### TASK TO CARRY OUT
Where a line contains the word "given", copy that line from the records below.

*** RECORDS PROVIDED Section Begins ***

Computed properties of Ca2ZnH3O3F3 (Cm)

Ca2ZnH3O3F3 was derived from CaHOF (Cm) by replacing 33.3% of the Ca by Zn in an ordered pattern.

Method
r2SCAN: meta-GGA DFT (our DFT code), gave the structure
HSE06: hybrid DFT (our DFT code), at the r2SCAN geometry
PBEsol: plane-wave DFT (our DFT code), relaxed for itself

Computing times, on virtual CPUs of a shared AMD EPYC server
Method | k-points | One run
r2SCAN (our DFT code) | 5×5×5 | 61 s on 1 CPU
PBEsol (our DFT code) | 5×5×5 | 38 s on 1 CPU
r2SCAN (our DFT code, second run) | 5×5×5 | 28 s on 1 CPU
TASK (VASP) | 5×5×5 | not given
HSE06 (our DFT code) | 3×3×3 | 52 s on 1 CPU
DD-r2SCANH (our DFT code) | 3×3×3 | 81 s on 1 CPU
HSE06+BSE (VASP) | 5×5×5 | not given
One run is the wall time to compute the 12-atom cell from scratch, at fixed geometry with those k-points, plus any analysis of its bands, orbitals and charges, which differs between methods. One run of DD-r2SCANH (our DFT code) leaves out the run for its permittivity. The time of a method with +BSE in its name includes its semilocal bands and screening, but not the run whose gap it borrows.

Structure
The crystal is monoclinic (Cm). Its primitive cell in POSCAR format:
Ca2ZnH3O3F3
1.0
-1.7324 -1.0001 4.8731
5.1602 2.9792 -0.0179
-5.1432 2.9498 0.0089
H O F Zn Ca
3 3 3 1 2
Direct
0.5945 0.8849 0.7032
0.5945 0.1863 0.306
0.5917 0.5399 0.0046
0.7935 0.9349 0.6929
0.7935 0.2466 0.3162
0.7915 0.6161 0.0046
0.2268 0.7724 0.6976
0.2268 0.0794 0.3116
0.2353 0.4047 0.0046
0.9361 0.9771 0.0046
0.0206 0.3437 0.6707
0.0206 0.6776 0.3385

Properties
Property | r2SCAN | HSE06 | PBEsol
Band gap (eV) | 4.76 | 6.13 | 4.17
Formation energy (eV/atom) | −2.462 | n/a | −2.339
Volume per atom (Å³) | 12.39 | n/a | 12.28
Mean static permittivity | 7.3 | n/a | n/a
Harmonic-mean electron mass (m_e) | 0.542 | n/a | 0.547

In r2SCAN the valence edge is mainly O p. The hybrid DD-r2SCANH in our DFT code disagrees on the band gap, giving 8.97 eV. Excitons were added by the Bethe-Salpeter equation (HSE06+BSE, in VASP), on PBEsol bands moved rigidly to the gap of HSE06. A supercell's folded zone can make an indirect gap and its exciton count as direct. In tests, such excitons' binding energies lay up to 35% above those of published calculations. The ions are held still. In a polar crystal their screening weakens the real binding, at times severalfold if it is well under 1 eV. The equation's k-mesh and limited bands can put its refractive index 5% off, or 10% near the absorption edge. HSE06's gap is often 1 to 3 eV too narrow in a wide-gap crystal, and about 1 eV in a thin film, which puts the excitons too low by as much, and an index up to 15% too high. In HSE06+BSE, the lowest direct exciton's binding energy is 1.23 eV, the lowest bright exciton's energy is 4.91 eV and the mean refractive index at 589 nm is 1.59. The binding energy counts from the smallest direct gap, and that exciton is bright.

Stability
At 0 K, r2SCAN finds no imaginary vibration at the zone centre, though PBEsol finds it unstable, with imaginary vibration at the zone centre (down to 36i cm⁻¹).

*** RECORDS PROVIDED Section Ends ***

### FINISHED EXERCISE
TASK (VASP) | 5×5×5 | not given
HSE06+BSE (VASP) | 5×5×5 | not given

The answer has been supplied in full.